I don’t know who lived here last, we bought a blank slate from a redeveloper, all in cream and white and upvc.  Neighbours have mentioned an old woman, but the surveyor found a pushchair in the loft.  It doesn’t feel like a house with a story, generations have been passing since the 1930s, completing their business here and moving on, it’s not a house that has absorbed their characters.
There are thousands of houses like ours, a three-bedroomed terrace, now with a kitchen extension and open-plan ground floor (no need to huddle in tiny dark rooms now central heating is available.  No need to be cut off from each other when cooking or reading or watching telly).  The whole suburb would have been a vast building site throughout the 1930s, a new lifestyle for workers from the nearby mine.  The mine became a landfill site for the last half of the century, and now it’s a nature reserve and we can go blackberrying on it, or stand in our back garden and watch buzzards hunt.  Because that’s the sort of thing we like to do.  We are people who live in a house, and we like nature and cooking and gardening.

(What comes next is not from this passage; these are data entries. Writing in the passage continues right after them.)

Computed values

1. Li₂Rh₃B₂ (#55): r2SCAN meta-GGA volume 11 Å³/atom
2. HfFe₃ (#156): r2SCAN meta-GGA volume 14 Å³/atom
3. Sc3ZrO (Pm-3m): DFT (PBEsol) volume 18 Å³/atom
4. ReSi₇O₁₆ (#1): r2SCAN meta-GGA volume 16 Å³/atom
5. weberite-type Na₂MgCrF₇: r2SCAN+U volume 12 Å³/atom
6. AlB2-type NbB2 (P6/mmm): r2SCAN meta-GGA volume 9 Å³/atom
7. LaPd5Sn3 (Cmcm): r2SCAN meta-GGA volume 21 Å³/atom
8. Ca₂RhZn₆ (#164): r2SCAN meta-GGA volume 18 Å³/atom
9. Ag16Cu8P8PoS31 (P1): r2SCAN meta-GGA volume 20 Å³/atom
10. Ru₁₅GeB₂₄ (#156): r2SCAN meta-GGA volume 9 Å³/atom
11. PbTi₂SnO₆ (#38): r2SCAN+U volume 13 Å³/atom
12. V₂SiO₄ (#62): r2SCAN+U volume 11 Å³/atom
13. La36CrMo5O72 (P-1): r2SCAN meta-GGA volume 16 Å³/atom
14. YSb15Br48 (Cm): HSE06+D3 volume 31 Å³/atom
15. SnIrSe (#14): r2SCAN+rVV10 volume 20 Å³/atom
16. Ca₂NiN₂ (#139): r2SCAN meta-GGA volume 15 Å³/atom; vs measured: volume 15.56 Å³/atom (297 K, diffraction)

Computed values

Within r²SCAN, tetragonal In4GeSb2Te (I-4, No. 82) is found to have a calculated lowest direct bandgap of 0.09 eV and a calculated SOC-corrected band gap of 0.00 eV.
tetragonal Hg3BeSe4 (I-42m, No. 121) was studied in HSE, where its calculated lowest direct bandgap equals 0.76 eV.
La2ZrO5 (C2/c) was studied in HSE, where its calculated lowest direct bandgap equals 4.85 eV.
Within HSE, skippenite (Bi2TeSe2) (R-3m) is found to have a calculated lowest direct bandgap of 1.19 eV and a calculated SOC-corrected band gap of 0.18 eV. As measured, Bi2TeSe2 (alloy, R-3m) has a band gap of 0.25 eV (ARPES at 10-80 K).
Within HSE, tetragonal CaCuF4 (I4/mcm, No. 140) is found to have a calculated lowest direct bandgap of 5.65 eV, a ρ of 3.91 g/cm3 and a decomposition energy ΔE_d (compound minus competing phases) of -12 meV/atom.
rhombohedral HgGa2Se2 (R-3m, No. 166) was studied in HSE, where its calculated lowest direct bandgap equals 1.72 eV.
orthorhombic YInO3 was studied in HSE, where its calculated lowest direct bandgap equals 4.28 eV.
Within HSE, monoclinic Au3SnP7 (P2_1/m, No. 11) is found to have a calculated lowest direct bandgap of 0.75 eV and a calculated SOC-corrected band gap of 0.46 eV.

HfSi2GeO8 (#65) / DFT (LDA) / electron band mass 0.54 m0
LaRu2B2 (#139) / hybrid DFT (HSE06) / density of electronic states g(E) within roughly 0.2 eV on either side of the Fermi level 0.267 states/eV per atom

First-principles data

## HfZr3Pd6Ag2 in I4mm
r²SCAN results
density of states within about 0.4 eV of the Fermi level: 0.396 states/eV per atom
highest zone-centre vibration of the computed cell: 204.0 cm⁻¹
energy of mixing from Hf2Pd3Ag and Zr2Pd3Ag in the P4mm structure: -0.507 meV/atom

## lithium niobate-type magnesium titanate
PBEsol results
hole mass (harmonic mean over directions): 1.851 m_e
shear modulus (Hill average): 84.91 GPa
Young's modulus (Hill average): 218.8 GPa
elastic constant C11: 320.5 GPa
elastic constant C12: 129.7 GPa

## cubic boron nitride, +4.5% shear strain between [110] and [001]
PBEsol results
lowest optical phonon at the zone centre (negative if imaginary): 984.8 cm⁻¹

## BaSrZnP2 in Cmc2_1
PBEsol results
transverse speed of sound in a polycrystal: 2.539 km/s
elastic Debye temperature: 283.9 K

## Pd2B in Pnnm
RPA@r2SCAN results
formation energy: -0.2 eV per atom

## Cd6S5Se in P31m
HSE06 results
calculated smallest direct gap: 2.094 eV

## Sr2PbSnO in P4/mmm
r2SCAN50+SOC results
volume: 26 Å³ per atom

## Zr3S2Se4 in P-3m1, on the lattice of Pt3S2Se4
r2SCAN+D3(BJ) results
remark: without LO-TO splitting
highest zone-center phonon frequency: 350 cm⁻¹

## HfSiO4 in I41/amd
SevenNet-l3i5 (machine-learned potential) results
volume: 11 Å³ per atom
observed: volume 10.73 Å³/atom (diffraction)

## HfNb3N4 in Pmm2
MACE-MPA-0 (machine-learned potential) results
lowest optical phonon at the zone centre (negative if imaginary): 121.3 cm⁻¹

## Rb2CdF2Cl2 in I4/mmm
AM05 results
elastic Debye temperature: 201.3 K

## BeCu2SiS4 in I-42m, +3% biaxial strain in the (100) plane
PBEsol results
remark: without LO-TO splitting
highest zone-center phonon frequency: 560 cm⁻¹

## SnGeO4 in I-4m2, -0.8% biaxial strain in the (001) plane
G0W0+BSE results
refractive index at 589 nm with excitons: 1.930

## Hf3ZrGa2C2 in P3m1
r²SCAN results
volume: 16 Å³ per atom

## Ni4MgSb in C2/m
r2SCAN+rVV10 results
density of states within about 0.2 eV of the Fermi level: 0.658 states/eV per atom

## Ca2Pd2In in Immm
HSE06 results
remark: doubtful: it includes the strain energy of another functional's geometry
formation energy: -0.8 eV per atom

## CaH4O2BrCl in Imm2
MS1 results
volume: 18 Å³ per atom

## Hg3BeSe2Te2 in Pmm2
r²SCAN results
lowest optical phonon at the zone centre (negative if imaginary): 14.06 cm⁻¹

## BaAg2Te2 in I4/mmm
PET-OMAD-S (machine-learned potential) results
remark: without LO-TO splitting
highest zone-center phonon frequency: 125 cm⁻¹

## NbRh in P4/mmm, +0.8% biaxial strain in the (100) plane
PBEsol results
density of states within about 0.2 eV of the Fermi level: 0.825 states/eV per atom
mean Fermi velocity: 6.087 10⁵ m/s
energy relative to the unstrained cell: 2.552 meV/atom
mean in-plane stress, positive in tension: 3.425 GPa

## cubic double perovskite strontium aluminum niobate, +1% biaxial strain in the (001) plane
r²SCAN results
energy relative to the unstrained cell: 2.315 meV/atom
mean in-plane stress, positive in tension: 3.347 GPa

## Cs4TlF5 in I4
PET-MAD-S 1.6 (machine-learned potential) results
elastic constant C44: 6.52 GPa
Poisson's ratio (Hill average): 0.313
longitudinal speed of sound in a polycrystal: 2.619 km/s
transverse speed of sound in a polycrystal: 1.367 km/s
elastic Debye temperature: 153.7 K

## B3PAsSb in P3m1, -2.25% biaxial strain in the (0001) plane
PBEsol results
lowest optical phonon at the zone centre (negative if imaginary): 101.9 cm⁻¹
mean lattice thermal conductivity at 300 K: 235.9 W/(m K)
lattice thermal conductivity across the c axis at 300 K: 293.0 W/(m K)
lattice thermal conductivity along the c axis at 300 K: 121.7 W/(m K)
mean lattice thermal conductivity at 300 K with a single isotope of each element: 279.0 W/(m K)

## MnCoNi3 in Cm
MACE-MPA-0 (machine-learned potential) results
transverse speed of sound in a polycrystal: 3.195 km/s
elastic Debye temperature: 471.6 K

These aren’t houses for people who live on their own, though plenty do.  Mostly the bereaved, or those who’ve extricated themselves from a bad relationship.  But the main occupants are families.  I never played as a child, but the same shrieks and giggles I used to find so pointless and unfathomable are still audible from my back window.  Now I have Paul, though, and we are a family, a small one, just us two, how we like it.    I am a person who lives in a house and experiments with growing vegetables.  I am a person who lives with my partner.   I am a person who engages tradesmen, in as much as window cleaners turn up occasionally, and I agree to give them money.  I can almost see the day when I become a person who gives a shit about the condition of my lawn.  It is frightening, but I can finally stop fighting.  I can see our house on Google Earth, it is there, and as I zoom out, I can see how tiny we are, but we are still part of a city, of a country, of the world.
I thought I was moving back out of the light into the shadows.  Now I’m learning how to make my own light.